We have seen how Catherine’s much-loved cousin, the widowed Tommasina Fiesca, had in 1497 moved into the Monastero Nuovo in the Aquasola quarter,—close to Catherine’s abode; so that the cousins will have met constantly from that time forward. We have also seen that this distinguished artist painted many a “Pietà” (the dead Christ on His Mother’s lap, possibly with Angels on each side), and executed a piece of needlework again representative of a group,—this time God the Father with many Angels above, and Christ below. Indeed Federico Alizeri has succeeded in rediscovering one of her works, a representation of Christ crowned with thorns and surrounded by the Instruments and Mysteries of His Passion, painted in fine outline upon sheepskin mounted on a wood-panel.[150] And we have seen how much Catherine had, as a child, been affected by a “Pietà,” and shall find her, even after this date, still affected by a religious picture.

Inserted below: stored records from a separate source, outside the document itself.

Simulation summary

scalar-relativistic ωB97M-V predicts that the isolated neutral V–Sr diatomic system (lowest electronic state found, spin-unrestricted) (remark: unlike r2SCAN's) has a net unpaired electron count at an internuclear distance of 1.6 Å of 3. scalar-relativistic r2SCAN predicts that the isolated neutral Te–Os diatomic system (lowest electronic state found, spin-unrestricted) has a net unpaired electron count at an internuclear distance of 0.4 Å of 0.00, a net unpaired electron count at an internuclear distance of 0.45 Å of 0.00, a net unpaired electron count at an internuclear distance of 0.5 Å of 2, a net unpaired electron count at an internuclear distance of 0.7 Å of 2, a net unpaired electron count at an internuclear distance of 0.8 Å of 2 and a net unpaired electron count at an internuclear distance of 0.9 Å of 2. scalar-relativistic r2SCAN predicts that an isolated neutral Hg–Hg atom pair (lowest electronic state found, spin-unrestricted) has a net unpaired electron count at an internuclear distance of 3 Å of 0.00. scalar-relativistic r2SCAN gives the isolated neutral Ca–Lu diatomic system (lowest electronic state found, spin-unrestricted) a net unpaired electron count at an internuclear distance of 0.3 Å of 3, a net unpaired electron count at an internuclear distance of 0.35 Å of 3, a net unpaired electron count at an internuclear distance of 0.4 Å of 3, a net unpaired electron count at an internuclear distance of 0.45 Å of 1, a net unpaired electron count at an internuclear distance of 0.5 Å of 1 and a net unpaired electron count at an internuclear distance of 0.6 Å of 3. scalar-relativistic ωB97M-V gives the isolated neutral Ga–Os diatomic system (lowest electronic state found, spin-unrestricted) (remark: unlike r2SCAN's) a net unpaired electron count at an internuclear distance of 1.4 Å of 1 and a net unpaired electron count at an internuclear distance of 1.5 Å of 1. scalar-relativistic Hartree-Fock gives the isolated neutral O–Zn diatomic system (lowest electronic state found, spin-unrestricted) (remark: unlike r2SCAN's) a net unpaired electron count at an internuclear distance of 1.5 Å of 2 and a net unpaired electron count at an internuclear distance of 1.6 Å of 2. scalar-relativistic r2SCAN gives the isolated neutral Ar–Pt diatomic system (lowest electronic state found, spin-unrestricted) a net unpaired electron count at an internuclear distance of 1.3 Å of 0.00, a net unpaired electron count at an internuclear distance of 1.4 Å of 0.00, a net unpaired electron count at an internuclear distance of 1.5 Å of 0.00, a net unpaired electron count at an internuclear distance of 1.6 Å of 0.00, a net unpaired electron count at an internuclear distance of 1.8 Å of 0.00 and a net unpaired electron count at an internuclear distance of 2 Å of 0.00. scalar-relativistic MP2 gives the isolated neutral Nb–Au diatomic system (lowest electronic state found, spin-unrestricted) (remark: unlike r2SCAN's) a net unpaired electron count at an internuclear distance of 0.35 Å of 0.00. scalar-relativistic r2SCAN predicts that an isolated pair of neutral Rh and Os atoms (lowest electronic state found, spin-unrestricted) has a net unpaired electron count at an internuclear distance of 0.45 Å of 3, a net unpaired electron count at an internuclear distance of 0.5 Å of 3, a net unpaired electron count at an internuclear distance of 0.6 Å of 5, a net unpaired electron count at an internuclear distance of 0.7 Å of 5, a net unpaired electron count at an internuclear distance of 0.9 Å of 3 and a net unpaired electron count at an internuclear distance of 1 Å of 3. scalar-relativistic LDA predicts that the isolated neutral S–Y diatomic system (lowest electronic state found, spin-unrestricted) (remark: unlike r2SCAN's) has a net unpaired electron count at an internuclear distance of 1.2 Å of 1 and a net unpaired electron count at an internuclear distance of 1.3 Å of 1. scalar-relativistic r2SCAN gives the isolated neutral S–Re diatomic system (lowest electronic state found, spin-unrestricted) a net unpaired electron count at an internuclear distance of 0.25 Å of 1, a net unpaired electron count at an internuclear distance of 0.3 Å of 3, a net unpaired electron count at an internuclear distance of 0.35 Å of 3, a net unpaired electron count at an internuclear distance of 0.4 Å of 1, a net unpaired electron count at an internuclear distance of 0.45 Å of 1 and a net unpaired electron count at an internuclear distance of 0.5 Å of 1. scalar-relativistic r2SCAN predicts that the isolated neutral V–Re diatomic system (lowest electronic state found, spin-unrestricted) has a net unpaired electron count at an internuclear distance of 0.3 Å of 2, a net unpaired electron count at an internuclear distance of 0.35 Å of 4, a net unpaired electron count at an internuclear distance of 0.4 Å of 2, a net unpaired electron count at an internuclear distance of 0.45 Å of 2, a net unpaired electron count at an internuclear distance of 0.5 Å of 2 and a net unpaired electron count at an internuclear distance of 0.6 Å of 2. scalar-relativistic r2SCAN gives the isolated neutral Sr–Mo diatomic system (lowest electronic state found, spin-unrestricted) (remark: spin-contaminated, so the true ground state's may differ) a net unpaired electron count at an internuclear distance of 2.4 Å of 4 and a net unpaired electron count at an internuclear distance of 2.6 Å of 4. scalar-relativistic MP2 predicts that an isolated pair of neutral Ca and Mn atoms (lowest electronic state found, spin-unrestricted) (remark: unlike r2SCAN's) has a net unpaired electron count at an internuclear distance of 1.5 Å of 1 and a net unpaired electron count at an internuclear distance of 1.6 Å of 1. scalar-relativistic ωB97M-V predicts that the isolated neutral F–Cr diatomic system (lowest electronic state found, spin-unrestricted) (remark: unlike r2SCAN's) has a net unpaired electron count at an internuclear distance of 1.1 Å of 1. scalar-relativistic ωB97M-V gives the isolated neutral He–Tc diatomic system (lowest electronic state found, spin-unrestricted) (remark: unlike r2SCAN's) a net unpaired electron count at an internuclear distance of 0.1 Å of 1 and a net unpaired electron count at an internuclear distance of 1.6 Å of 3. scalar-relativistic r2SCAN gives the isolated neutral Ne–Tl diatomic system (lowest electronic state found, spin-unrestricted) a net unpaired electron count at an internuclear distance of 0.6 Å of 1, a net unpaired electron count at an internuclear distance of 0.7 Å of 1, a net unpaired electron count at an internuclear distance of 0.8 Å of 1, a net unpaired electron count at an internuclear distance of 0.9 Å of 3, a net unpaired electron count at an internuclear distance of 1 Å of 3 and a net unpaired electron count at an internuclear distance of 1.1 Å of 3. scalar-relativistic ωB97M-V gives the isolated neutral C–Ba diatomic system (lowest electronic state found, spin-unrestricted) (remark: unlike r2SCAN's) a net unpaired electron count at an internuclear distance of 0.25 Å of 0.00. scalar-relativistic MP2 gives an isolated pair of neutral Si and Kr atoms (lowest electronic state found, spin-unrestricted) (remark: unlike r2SCAN's) a net unpaired electron count at an internuclear distance of 0.6 Å of 2 and a net unpaired electron count at an internuclear distance of 0.7 Å of 2. scalar-relativistic r2SCAN predicts that the isolated neutral Li–Ti diatomic system (lowest electronic state found, spin-unrestricted) has a net unpaired electron count at an internuclear distance of 0.3 Å of 1, a net unpaired electron count at an internuclear distance of 0.35 Å of 1, a net unpaired electron count at an internuclear distance of 0.4 Å of 1, a net unpaired electron count at an internuclear distance of 0.45 Å of 1, a net unpaired electron count at an internuclear distance of 0.5 Å of 1 and a net unpaired electron count at an internuclear distance of 0.6 Å of 1. scalar-relativistic MP2 gives the isolated neutral Kr–Ir diatomic system (lowest electronic state found, spin-unrestricted) (remark: unlike r2SCAN's) a net unpaired electron count at an internuclear distance of 2.4 Å of 1. scalar-relativistic r2SCAN predicts that an isolated pair of neutral Ti and Se atoms (lowest electronic state found, spin-unrestricted) has a net unpaired electron count at an internuclear distance of 0.25 Å of 0.00, a net unpaired electron count at an internuclear distance of 0.3 Å of 0.00, a net unpaired electron count at an internuclear distance of 0.35 Å of 0.00, a net unpaired electron count at an internuclear distance of 0.4 Å of 0.00, a net unpaired electron count at an internuclear distance of 0.45 Å of 0.00 and a net unpaired electron count at an internuclear distance of 0.5 Å of 0.00. scalar-relativistic ωB97M-V predicts that an isolated pair of neutral Rb and Hf atoms (lowest electronic state found, spin-unrestricted) (remark: unlike r2SCAN's) has a net unpaired electron count at an internuclear distance of 0.5 Å of 1. scalar-relativistic ωB97M-V predicts that an isolated pair of neutral Ni and Ge atoms (lowest electronic state found, spin-unrestricted) (remark: unlike r2SCAN's) has a net unpaired electron count at an internuclear distance of 0.4 Å of 0.00 and a net unpaired electron count at an internuclear distance of 0.8 Å of 0.00.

vdW-DF2 run on wurtzite-stannite Ag₂HgS₄Sn, Bi_Sn, 1 in 4 finished: net spin magnetic moment per cell = 0.965 Bohr magnetons, maximum site-projected spin moment = 0.121 Bohr magnetons
LDA run on triclinic AlFO₄Se (space group P1̄), v_F⁰, 28-atom cell finished: net spin magnetic moment per cell = 1 Bohr magnetons
r2SCAN run on hexagonal Cd₃SSe₂ (space group P6₃mc), Cdᵢ⁰, 48-atom cell (remark: doubtful) finished: net spin magnetic moment per cell = 0.222 Bohr magnetons, maximum site-projected spin moment = 0.067 Bohr magnetons
LDA run on monoclinic indium aluminum sulfide InAlS₃ (space group C2/m), Alᵢ⁰, 30-atom cell (remark: doubtful: the moment doesn't fit the electron count, so bands are partly filled on this k-mesh) finished: net spin magnetic moment per cell = 0.820 Bohr magnetons, maximum site-projected spin moment = 0.162 Bohr magnetons
r2SCAN+D3(BJ) run on trigonal sodium titanium fluoride Na₂TiF₆ (space group P3̄1m), v_Na⁰, 27-atom cell finished: net spin magnetic moment per cell = 1 Bohr magnetons, maximum site-projected spin moment = 0.168 Bohr magnetons
PBEsol run on trigonal rubidium sodium ruthenium oxide Rb₃NaRu₂O₈ (space group P3̄m1), v_Ru⁰, 42-atom cell finished: net spin magnetic moment per cell = 16 Bohr magnetons, maximum site-projected spin moment = 1.502 Bohr magnetons
HSE06 run on orthorhombic Cs₂AuBi intermetallic (space group Cmcm), v_Bi⁰, 32-atom cell (remark: doubtful) finished: net spin magnetic moment per cell = 1 Bohr magnetons
LDA run on trigonal Ga₄In₂P₃Sb₃ (space group P3m1), v_P⁰ (next to 1 Ga and 3 In), 48-atom cell (remark: doubtful) finished: net spin magnetic moment per cell = 0.001 Bohr magnetons, maximum site-projected spin moment = 0.000 Bohr magnetons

Task: estimate the B2GP-PLYP-D3(BJ)//ωB97X-D3(BJ) result for AsCl⁻ formation by electron attachment to gas-phase AsFCl with loss of a neutral fluorine atom (remark: not checked against measurements).
Answer: thermodynamic threshold (T = 0 K) 3.09 eV

Task: estimate the ωB97M-V//ωB97X-D3(BJ) result for electron-attachment-induced CF3 loss from gas-phase SiH2(CF3) giving SiH2⁻ (remark: not checked against measurements).
Answer: thermodynamic threshold (T = 0 K) 1.58 eV

Q: What does ωB97M-V//ωB97X-D3(BJ) give for the polar dissociation of an isolated BCl(NH2)2 molecule to B(NH2)2⁺ and Cl⁻ by electron impact (remark: not checked against measurements)?
A: The thermodynamic threshold (T = 0 K) is 7.46 eV.

Q: What does ωB97M-V//ωB97X-D3(BJ) give for Br⁻ formation from gaseous SO2Br2 by electron-induced ion-pair dissociation, leaving a rearranged SO2Br⁺ fragment (remark: not checked against measurements)?
A: The thermodynamic threshold (T = 0 K) is 8.13 eV.

Task: estimate the B2GP-PLYP-D3(BJ)//ωB97X-D3(BJ) result for the gas-phase dissociative electron attachment e⁻ + WF5(OiPr) → WF5⁻ + OiPr (remark: not checked against measurements).
Answer: thermodynamic threshold (T = 0 K) 1.98 eV

Q: What does PBE0-D3(BJ)//ωB97X-D3(BJ) give for the electron-induced loss of a singly charged oxygen cation from gas-phase ReOCl2 leaving neutral ReCl2 and 2 free electrons (remark: not checked against measurements)?
A: The thermodynamic threshold (T = 0 K) is 20.11 eV.

Task: estimate the r²SCAN-D4//ωB97X-D3(BJ) result for dissociative electron attachment to gas-phase IrCl2Br2 yielding Br⁻ and IrCl2Br (remark: not checked against measurements; a ground state's spin is unsure).
Answer: thermodynamic threshold (T = 0 K) -1.37 eV

Q: What does PBE0-D3(BJ)//ωB97X-D3(BJ) give for the gas-phase ion-pair formation e⁻ + Rh(acac)(cod) → Rh(cod)⁺ + acac⁻ + e⁻ (acac: acetylacetonato, cod: 1,5-cyclooctadiene) (remark: not checked against measurements)?
A: The thermodynamic threshold (T = 0 K) is 7.45 eV.

Task: estimate the ωB97M-V//ωB97X-D3(BJ) result for electron-induced dipolar dissociation (DD) of an isolated Nb(OH) molecule into Nb⁺ and [OH]⁻ (remark: not checked against measurements; an atom's spin-orbit lowering may be too small).
Answer: thermodynamic threshold (T = 0 K) 9.59 eV

Q: What does r²SCAN-D4//ωB97X-D3(BJ) give for the gas-phase dissociative electron attachment e⁻ + WF5(NHtBu) → WF5⁻ + NHtBu (remark: not checked against measurements)?
A: The thermodynamic threshold (T = 0 K) is 1.29 eV.

Q: What does r²SCAN-D4//ωB97X-D3(BJ) give for the gas-phase ion-pair process e⁻ + Co(CO)(NO)(OH2) → Co(CO)(OH2)⁺ + NO⁻ + e⁻ (remark: not checked against measurements)?
A: The thermodynamic threshold (T = 0 K) is 8.40 eV.

Task: estimate the ωB97M-V//ωB97X-D3(BJ) result for e + CoCl2Br → Br + CoCl2+ + 2e (dissociative ionization, gas phase) (remark: not checked against measurements).
Answer: thermodynamic threshold (T = 0 K) 11.80 eV

Task: estimate the CCSD(T)//ωB97X-D3(BJ) result for the gas-phase dissociative ionization e⁻ + MoO2(OEt) → MoO(OEt) + O⁺ + 2 e⁻ (remark: not checked against measurements; a large triples correction).
Answer: thermodynamic threshold (T = 0 K) 19.94 eV

Task: estimate the r²SCAN-D4//ωB97X-D3(BJ) result for the gas-phase ion-pair formation e⁻ + SiCpCl3 → SiCpCl2⁺ + Cl⁻ + e⁻ (remark: not checked against measurements).
Answer: thermodynamic threshold (T = 0 K) 7.51 eV

Q: What does ωB97M-V//ωB97X-D3(BJ) give for the gas-phase dissociative electron attachment e⁻ + YHCl2 → YHCl⁻ + Cl (remark: not checked against measurements)?
A: The thermodynamic threshold (T = 0 K) is 4.26 eV.

Q: What does ωB97M-V//ωB97X-D3(BJ) give for the gas-phase dissociative electron attachment e⁻ + GeH3(NH2) → GeH3⁻ + NH2 (remark: not checked against measurements)?
A: The thermodynamic threshold (T = 0 K) is 1.89 eV.

Task: estimate the r²SCAN-D4//ωB97X-D3(BJ) result for the electron-induced loss of a singly charged chlorine cation from gas-phase HfOCl leaving neutral HfO and 2 free electrons (remark: not checked against measurements).
Answer: thermodynamic threshold (T = 0 K) 17.80 eV

Q: What does PBE0-D3(BJ)//ωB97X-D3(BJ) give for e + SiOI2 → I + SiOI+ + 2e (dissociative ionization, gas phase) (remark: not checked against measurements)?
A: The thermodynamic threshold (T = 0 K) is 11.54 eV.

Q: What does r²SCAN-D4//ωB97X-D3(BJ) give for the gas-phase dissociative ionization e⁻ + Sn(CH2SiMe3)Cl3 → Sn(CH2SiMe3)Cl2⁺ + Cl + 2 e⁻ (remark: not checked against measurements)?
A: The thermodynamic threshold (T = 0 K) is 11.05 eV.

Task: estimate the CCSD(T)//ωB97X-D3(BJ) result for the gas-phase ion-pair formation e⁻ + CoH(CO) → Co(CO)⁺ + H⁻ + e⁻ (remark: not checked against measurements).
Answer: thermodynamic threshold (T = 0 K) 9.18 eV

Q: What does B2GP-PLYP-D3(BJ)//ωB97X-D3(BJ) give for dissociative electron attachment to gas-phase MoOS yielding S⁻ and MoO (remark: not checked against measurements)?
A: The thermodynamic threshold (T = 0 K) is 3.00 eV.

Task: estimate the CCSD(T)//ωB97X-D3(BJ) result for the gas-phase dissociative ionization e⁻ + ReH → Re⁺ + H + 2 e⁻ (remark: not checked against measurements).
Answer: thermodynamic threshold (T = 0 K) 9.73 eV

Task: estimate the B2GP-PLYP-D3(BJ)//ωB97X-D3(BJ) result for the gas-phase dissociative electron attachment e⁻ + BMe2(OSiMe3) → BMe(OSiMe3) + CH3⁻ (remark: not checked against measurements).
Answer: thermodynamic threshold (T = 0 K) 4.27 eV

Q: What does CCSD(T)//ωB97X-D3(BJ) give for the gas-phase dissociative electron attachment e⁻ + Se(SiMe3) → Se⁻ + SiMe3 (remark: not checked against measurements)?
A: The thermodynamic threshold (T = 0 K) is 1.44 eV.

Q: What does r²SCAN-D4//ωB97X-D3(BJ) give for the gas-phase dissociative ionization e⁻ + RhCp(N2) → Rh(N2) + Cp⁺ + 2 e⁻ (remark: not checked against measurements; a ground state's spin is unsure)?
A: The thermodynamic threshold (T = 0 K) is 11.50 eV.

Task: estimate the PBE0-D3(BJ)//ωB97X-D3(BJ) result for the gas-phase dissociative ionization e⁻ + InH(OtBu) → In(OtBu)⁺ + H + 2 e⁻ (remark: not checked against measurements).
Answer: thermodynamic threshold (T = 0 K) 8.89 eV

Task: estimate the PBE0-D3(BJ)//ωB97X-D3(BJ) result for the gas-phase dissociative electron attachment e⁻ + YCl3(NHMe2) → YCl2(NHMe2)⁻ + Cl (remark: not checked against measurements).
Answer: thermodynamic threshold (T = 0 K) 5.07 eV

Task: estimate the r²SCAN-D4//ωB97X-D3(BJ) result for the gas-phase dissociative ionization e⁻ + HfF2(NMe2)2 → HfF(NMe2)2 + F⁺ + 2 e⁻ (remark: not checked against measurements).
Answer: thermodynamic threshold (T = 0 K) 24.43 eV

Task: estimate the r²SCAN-D4//ωB97X-D3(BJ) result for the gas-phase dissociative electron attachment e⁻ + GeCl2(PMe3) → GeCl(PMe3)⁻ + Cl (remark: not checked against measurements).
Answer: thermodynamic threshold (T = 0 K) 3.48 eV

Q: What does r²SCAN-D4//ωB97X-D3(BJ) give for dissociative electron attachment to gas-phase IrOI yielding I⁻ and IrO (remark: not checked against measurements; a ground state's spin is unsure)?
A: The thermodynamic threshold (T = 0 K) is 0.09 eV.

Q: What does B2GP-PLYP-D3(BJ)//ωB97X-D3(BJ) give for the gas-phase dissociative electron attachment e⁻ + MoO2Cl(OMe) → MoO2Cl⁻ + OCH3 (remark: not checked against measurements; a ground state's spin is unsure)?
A: The thermodynamic threshold (T = 0 K) is 2.07 eV.

Task: estimate the B2GP-PLYP-D3(BJ)//ωB97X-D3(BJ) result for the gas-phase ion-pair process e⁻ + InF2(OH) → InF2⁺ + OH⁻ + e⁻ (remark: not checked against measurements).
Answer: thermodynamic threshold (T = 0 K) 10.69 eV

## PbSn<sub>3</sub>O<sub>8</sub> (space group Cmmm, No. 65)
G0W0@r²SCAN, before the exciton results
computed E<sub>g</sub> (G0W0, no excitonic correction): 2.12 eV

## α-lithium aluminum oxide (space group R-3m, No. 166)
G0W0@r²SCAN, before the exciton results
computed E<sub>g</sub> (G0W0, no excitonic correction): 10.10 eV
We ran GGA-PBEsol on orthorhombic Ag₆ZnSn (space group Pmm2) (+2.4% biaxial strain in the (100) plane) and found that its V/N is 17 Å³ per atom.

We ran SevenNet-l3i5 (machine-learned potential) on monoclinic W₃NbGe₂Si₆ (space group C2/m) and found that its V/N is 14 Å³ per atom.

We ran PET-MAD-S 1.6 (machine-learned potential) on stannite-type Cu₂ZnGeSe₄ (at 6 GPa) and found that its V/N is 20 Å³ per atom. Experiment gives Cu2ZnGeSe4 (I-42m) at ambient pressure a volume of 21.73 Å³/atom (diffraction).

When trigonal HfTiVN₃ (space group P3m1) is calculated with PET-MAD-S 1.6 (machine-learned potential), the V/N is 10 Å³ per atom.

We ran LDA on hcp Ni (space group P63/mmc) and found that its V/N is 10 Å³ per atom. When Ni (Fm-3m) is measured, the volume is 10.94 Å³/atom (diffraction).

When L21 CrCo₂Al (+0.8% biaxial strain in the (001) plane) is calculated with GGA-PBEsol, the V/N is 11 Å³ per atom.

We ran PBE+D3(BJ) on VPtSSe3 (space group P3m1) (-0.8% biaxial strain in the (0001) plane) and found that its V/N is 19 Å³ per atom.

We ran AM05 on NbAs2 (space group C2/m) (started as C2/m) and found that its V/N is 18 Å³ per atom. Experiment gives it a volume of 18.01 Å³/atom (295 K, diffraction).

When rock-salt BaO is calculated with MACE-MPA-0 (machine-learned potential), the V/N is 22 Å³ per atom.

We ran SevenNet-0 (machine-learned potential) on PtBi2 (space group P31m) and found that its V/N is 27 Å³ per atom. When PtBi2 (Pa-3) is measured, the volume is 25.08 Å³/atom (diffraction).

We ran GGA-PBE on tetragonal K₂CdHgCl₆ (space group P4/mmm) (at 1.5 GPa) and found that its V/N is 28 Å³ per atom.

We ran GGA-PBEsol on cubic Ga₄SbAs₃ (space group P4̄3m) (-1.5% uniaxial strain along [110]) and found that its V/N is 24 Å³ per atom.

We ran optB88-vdW on tetragonal LaPd₂Sb₂ (space group P4/nmm) (-0.5% biaxial strain in the (100) plane) and found that its V/N is 24 Å³ per atom.

When hexagonal HgCdSe₂ (space group P6₃mc) is calculated with SevenNet-l3i5+D3(BJ) (machine-learned potential), the V/N is 29 Å³ per atom.

We ran PET-OMat-S (machine-learned potential) on tetragonal TiNbO₄ (space group P4̄m2) (at 2.5 GPa) and found that its V/N is 10 Å³ per atom.

When rhombohedral SrFe₂ZrO₆ (space group R32) is calculated with CHGNet 0.3.0 (machine-learned potential), the V/N is 12 Å³ per atom.

We ran LDA on hexagonal ZrC (space group P6₃mc) and found that its V/N is 14 Å³ per atom. In the lab, ZrC (Fm-3m) shows a volume of 12.98 Å³/atom (298 K, diffraction).

When rhombohedral NdV₁₆Ga₁₂ (space group R3m) is calculated with GGA-PBE, the V/N is 15 Å³ per atom.

When hexagonal close-packed Rh is calculated with PET-OMat-S (machine-learned potential), the V/N is 14 Å³ per atom. In experiments on Rh (Fm-3m), the volume is 13.75 Å³/atom (diffraction).

We ran r2SCAN+D3(BJ) on trigonal Sn₅S₃Se₇ (space group P3m1) (+1.5% biaxial strain in the (0001) plane) and found that its V/N is 26 Å³ per atom.

When MgCo6Ge6 (space group P6/mmm) (-1% biaxial strain in the (10-10) plane) is calculated with SevenNet-0 (machine-learned potential), the V/N is 13 Å³ per atom. In the lab, unstrained MgCo6Ge6 (P6/mmm) shows a volume of 13.27 Å³/atom (diffraction).

We ran GGA-PBEsol on orthorhombic In₂AlP₂Sb (space group Imm2) (-1% uniaxial strain along [001]) and found that its V/N is 26 Å³ per atom.

When Mo2Ir2NiSi4 (space group P3m1) is calculated with GGA-PBEsol, the V/N is 15 Å³ per atom.

When monoclinic TaNbTe₅ (space group Pm) (at 2 GPa) is calculated with PET-OMAD-S (machine-learned potential), the V/N is 33 Å³ per atom.

We ran PET-OMAD-S+D3(BJ) (machine-learned potential) on monoclinic ScIn₄Al₃N₈ (space group Pm) and found that its V/N is 13 Å³ per atom.

When RuNiGe4 (space group R-3m) is calculated with GGA-PBEsol, the V/N is 16 Å³ per atom.

We ran GGA-PBEsol on monoclinic HfTi₂NiSi₄ (space group Pm) (+0.75% biaxial strain in the (100) plane) and found that its V/N is 15 Å³ per atom.

When orthorhombic SnSiO₄ (space group F222) (-3% biaxial strain in the (001) plane) is calculated with MACE-MPA-0 (machine-learned potential), the V/N is 17 Å³ per atom.

When trigonal Ba₃SrTa₂O₉ (space group P3̄m1) (-1.6% biaxial strain in the (11-20) plane) is calculated with GGA-PBEsol, the V/N is 15 Å³ per atom. In experiments on unstrained Ba3SrTa2O9 (P63/mmc), the volume is 16.34 Å³/atom (diffraction).

When fcc Ir (space group Fm3̄m) is calculated with GGA-PBEsol, the V/N is 14 Å³ per atom. Experiment gives it a volume of 14.15 Å³/atom (diffraction).

When cubic ZrNbF₆ (space group Fm3̄m) is calculated with LDA, the V/N is 17 Å³ per atom.

We ran PET-OMAD-S+D3(BJ) (machine-learned potential) on HfZr3O8 (space group Amm2) (+0.75% biaxial strain in the (001) plane) and found that its V/N is 11 Å³ per atom.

* Ru(0001), with a quarter layer of O in hcp hollows (2×2), surface Ru atom (bonded to H and 9 Ru, and to B of the adsorbate; 1.2 Å below the adsorbate-free surface's top heavy atom) beside intact adsorbed BH3, coverage 0.99 per nm²: r2SCAN+rVV10 (remark: at best metastable, as a reacted form is lower) length of the Ru–H bond 1.74 angstrom, smallest bond length d(Ru–Ru) 2.59 angstrom, longest Ru-Ru bond distance 2.72 angstrom, d(Ru–B_ads) 2.24 angstrom
* clean RuAl(110), surface Ru atom (bonded to H, 6 Al and 4 Ru; level with the adsorbate-free surface's top heavy atom; one of 2 alike) beside reacted HF (split into F (on Al and Ru) and H (on Ru)), surface coverage 1.00 nm⁻²: r2SCAN+rVV10 (remark: other products may be lower) length of the Ru–H bond 1.81 angstrom, d_min(Ru–Al) 2.54 angstrom, maximum bond distance r_max(Ru–Al) 2.62 angstrom, smallest bond length d(Ru–Ru) 2.89 angstrom, longest Ru-Ru bond distance 3.08 angstrom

There can then be no reasonable doubt that Suor Tommasina was the painter and giver of this picture,—again a group, a “Maestà,” instead of the usual “Pietà.”

And the facts of Catherine caring to possess, to preserve, and to transmit something thus specially appropriated to herself, with her family arms upon a religious picture, are all deeply significant touches, and quite unlike what all the secondary, and even some of the primary, parts of the Vita would lead one to expect.